Exercise directions ▸ Check each statement against the email about idempotent writes below, answering yes if it agrees and no if it does not, and quote the exact words that decide each one: (a) The email is dated November 8, 2019. (b) Alan Stern considers the Wikipedia definition adequate for the discussion. (c) Alan Stern describes idempotence as a property of pairs of operations.

Given passage ▸
Re: KCSAN: data-race in __alloc_file / __alloc_file

From: Alan Stern
Date: Sat Nov 09 2019 - 18:08:35 EST


On Fri, 8 Nov 2019, Linus Torvalds wrote:

> On Fri, Nov 8, 2019 at 1:57 PM Alan Stern <stern@xxxxxxxxxxxxxxxxxxx> wrote:
> >
> > Can we please agree to call these writes something other than
> > "idempotent"? After all, any write to normal memory is idempotent in
> > the sense that doing it twice has the same effect as doing it once
> > (ignoring possible races, of course).
>
> No!
>
> You're completely missing the point.
>
> Two writes to normal memory are *not* idempotent if they write
> different values. The ordering very much matters, and it's racy and a
> tool should complain.

What you have written strongly indicates that either you think the word
"idempotent" means something different from its actual meaning or else
you are misusing the word in a very confusing way.

Your text seems to say that two operations are idempotent if they have
the same effect. Compare that to the definition from Wikipedia (not
the best in the world, perhaps, but adequate for this discussion):

Idempotence is the property of certain operations in
mathematics and computer science whereby they can be applied
multiple times without changing the result beyond the initial
application.

For example, writing 5 to x is idempotent because performing that write
multiple times will have the same result as performing it only once.
Likewise for any write to normal memory.

Therefore talking about idempotent writes as somehow being distinct
from other writes does not make sense. Nor does it make sense to say
"Two writes to normal memory are *not* idempotent if they write
different values", because idempotence is a property of individual
operations, not of pairs of operations.

You should use a different word, because what you mean is different
from what "idempotent" actually means.

Material provided ▸
Simulation summary

Q: What does r2SCAN+D3(BJ)-ATM give for Mg2PtZn [#194]?
A: The electronic DOS in a window of about ±0.2 eV centered on the Fermi energy is 0.426 states/eV per atom.

Task: estimate the DFT-r2SCAN result for ZrZn2 [#194].
Answer: electronic DOS in a window of about ±0.2 eV centered on the Fermi energy 0.311 states/eV per atom, direction-averaged Drude plasma frequency 3.202 eV, Drude plasma frequency for light polarized in the basal plane 3.310 eV, c-axis unscreened plasma energy 2.974 eV, orientation-averaged ρλ product 23.33 10⁻¹⁶ Ω m² and product of resistivity and electron mean free path in the ab plane 21.19 10⁻¹⁶ Ω m²

Task: estimate the mBEEF result for MgLaPt2Al2 [#164].
Answer: electronic DOS in a window of about ±0.2 eV centered on the Fermi energy 0.552 states/eV per atom

Task: estimate the DFT-HSE06 result for Zn2Cu [P4/nmm].
Answer: electronic DOS in a window of about ±0.2 eV centered on the Fermi energy 0.176 states/eV per atom

Q: What does DFT (LDA) give for MoW7 [#123] (remark: doubtful)?
A: The electronic DOS in a window of about ±0.2 eV centered on the Fermi energy is 0.532 states/eV per atom.

Q: What does AM05 give for NiCoGe2Si2 [#160]?
A: The electronic DOS in a window of about ±0.2 eV centered on the Fermi energy is 0.219 states/eV per atom.

Q: What does MS2 give for TaNbW2 [#44]?
A: The electronic DOS in a window of about ±0.2 eV centered on the Fermi energy is 0.636 states/eV per atom and the avg. Fermi velocity vF is 6.132 10⁵ m/s.

Task: estimate the DFT (LDA) result for HfRuC [#189].
Answer: electronic DOS in a window of about ±0.2 eV centered on the Fermi energy 0.519 states/eV per atom

Q: What does TPSS give for TiWVC3 [#156] (+1% (10-10) biaxial strain)?
A: The electronic DOS in a window of about ±0.2 eV centered on the Fermi energy is 0.490 states/eV per atom.

Q: What does AM05 give for MgHfZnGa [#47]?
A: The electronic DOS in a window of about ±0.2 eV centered on the Fermi energy is 0.337 states/eV per atom and the avg. Fermi velocity vF is 6.340 10⁵ m/s.

Task: estimate the vdW-DF3-opt1 result for Cu3Sn [#221].
Answer: electronic DOS in a window of about ±0.2 eV centered on the Fermi energy 0.289 states/eV per atom and avg. Fermi velocity vF 10.82 10⁵ m/s

Task: estimate the DFT-HSE06 result for Nb3Mo5 [#69].
Answer: electronic DOS in a window of about ±0.2 eV centered on the Fermi energy 0.378 states/eV per atom

Q: What does r2SCAN+D3(BJ) give for Ir4Tl4AlB [#12]?
A: The electronic DOS in a window of about ±0.2 eV centered on the Fermi energy is 0.347 states/eV per atom.

Q: What does HSE12 give for Y3Sc3AuSi2 [#189]?
A: The electronic DOS in a window of about ±0.2 eV centered on the Fermi energy is 0.939 states/eV per atom.

Task: estimate the rSCAN result for TiO [#189] (-1.6% (10-10) biaxial strain).
Answer: electronic DOS in a window of about ±0.2 eV centered on the Fermi energy 0.112 states/eV per atom

Task: estimate the DFT-HSE06 result for orthorhombic PtSi (+2% strain applied along the [001] axis).
Answer: electronic DOS in a window of about ±0.2 eV centered on the Fermi energy 0.185 states/eV per atom, strain energy 3.343 meV atom⁻¹ and uniaxial stress (+ tensile, − compressive) 3.891 GPa

Q: What does DFT-r2SCAN give for HfTiCu4Al2 [P-6m2]?
A: The electronic DOS in a window of about ±0.2 eV centered on the Fermi energy is 0.347 states/eV per atom.

Task: estimate the DFT-r2SCAN result for YScZn2 [#123].
Answer: electronic DOS in a window of about ±0.2 eV centered on the Fermi energy 0.782 states/eV per atom, avg. Fermi velocity vF 3.124 10⁵ m/s, direction-averaged Drude plasma frequency 3.864 eV, Drude plasma frequency for light polarized in the basal plane 4.339 eV, c-axis unscreened plasma energy 2.672 eV and orientation-averaged ρλ product 13.79 10⁻¹⁶ Ω m²

Task: estimate the revTPSS result for NbVB8 [#12] (at 12 GPa).
Answer: electronic DOS in a window of about ±0.2 eV centered on the Fermi energy 0.289 states/eV per atom

Task: estimate the r2SCAN+rVV10 result for CoPt2NiSi2 [#160].
Answer: electronic DOS in a window of about ±0.2 eV centered on the Fermi energy 0.319 states/eV per atom

Q: What does r2SCAN+SOC give for ScTi2N3 [#164]?
A: The electronic DOS in a window of about ±0.2 eV centered on the Fermi energy is 0.320 states/eV per atom.

Q: What does DFT-PBEsol give for HfTaNbMo3 [#35]?
A: The electronic DOS in a window of about ±0.2 eV centered on the Fermi energy is 0.899 states/eV per atom, the VRH shear modulus G is 64.48 GPa, the Hill-averaged Young's modulus is 175.5 GPa, the direction-averaged Drude plasma frequency is 7.127 eV, the orientation-averaged ρλ product is 6.449 10⁻¹⁶ Ω m² and the ν_VRH is 0.361.

Q: What does v2-sregTM give for MnAl2 [#123]?
A: The electronic DOS in a window of about ±0.2 eV centered on the Fermi energy is 0.464 states/eV per atom, the avg. Fermi velocity vF is 4.602 10⁵ m/s, the spin polarisation near the Fermi level is -22.77 % and the max. atomic spin moment ms is 1.778 Bohr magnetons.

Task: estimate the DFT-r2SCAN result for BaMg2In2 [#139] (cell parameters taken from BaMg2Au2).
Answer: electronic DOS in a window of about ±0.2 eV centered on the Fermi energy 0.572 states/eV per atom

Task: estimate the DFT-r2SCAN result for VTiWSi6 [P2] (on the lattice of ZrTiWSi6).
Answer: electronic DOS in a window of about ±0.2 eV centered on the Fermi energy 0.394 states/eV per atom

Q: What does DFT (LDA) give for LaHf2Zn [#123]?
A: The electronic DOS in a window of about ±0.2 eV centered on the Fermi energy is 0.769 states/eV per atom and the avg. Fermi velocity vF is 3.167 10⁵ m/s.

Q: What does HSE03 give for Sc3NiAu2 [#123]?
A: The electronic DOS in a window of about ±0.2 eV centered on the Fermi energy is 0.563 states/eV per atom.

Q: What does DFT (LDA) give for AgInSe [Cmcm]?
A: The electronic DOS in a window of about ±0.2 eV centered on the Fermi energy is 0.303 states/eV per atom.

Q: What does DFT-r2SCAN give for In2HgTe2 [#11]?
A: The electronic DOS in a window of about ±0.2 eV centered on the Fermi energy is 0.352 states/eV per atom, the VRH shear modulus G is 6.43 GPa, the Hill-averaged Young's modulus is 18.13 GPa, the ν_VRH is 0.409, the isotropic aggregate VP is 2.391 km/s and the transverse wave speed cT in a polycrystalline solid is 0.938 km/s.

Task: estimate the AM05 result for SnY3C [#221].
Answer: electronic DOS in a window of about ±0.2 eV centered on the Fermi energy 0.428 states/eV per atom

Task: estimate the WC result for Zr2RuN3 [#164] (cell parameters taken from Zr2NbN3).
Answer: electronic DOS in a window of about ±0.2 eV centered on the Fermi energy 0.379 states/eV per atom

Task: estimate the optB88-vdW result for LaAu5 [#123].
Answer: electronic DOS in a window of about ±0.2 eV centered on the Fermi energy 0.365 states/eV per atom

Answer section ▸
(a) No: "Date: Sat Nov 09 2019 - 18:08:35 EST"
(b) Yes: "adequate for this discussion"
(c) No: "idempotence is a property of individual operations, not of pairs of operations"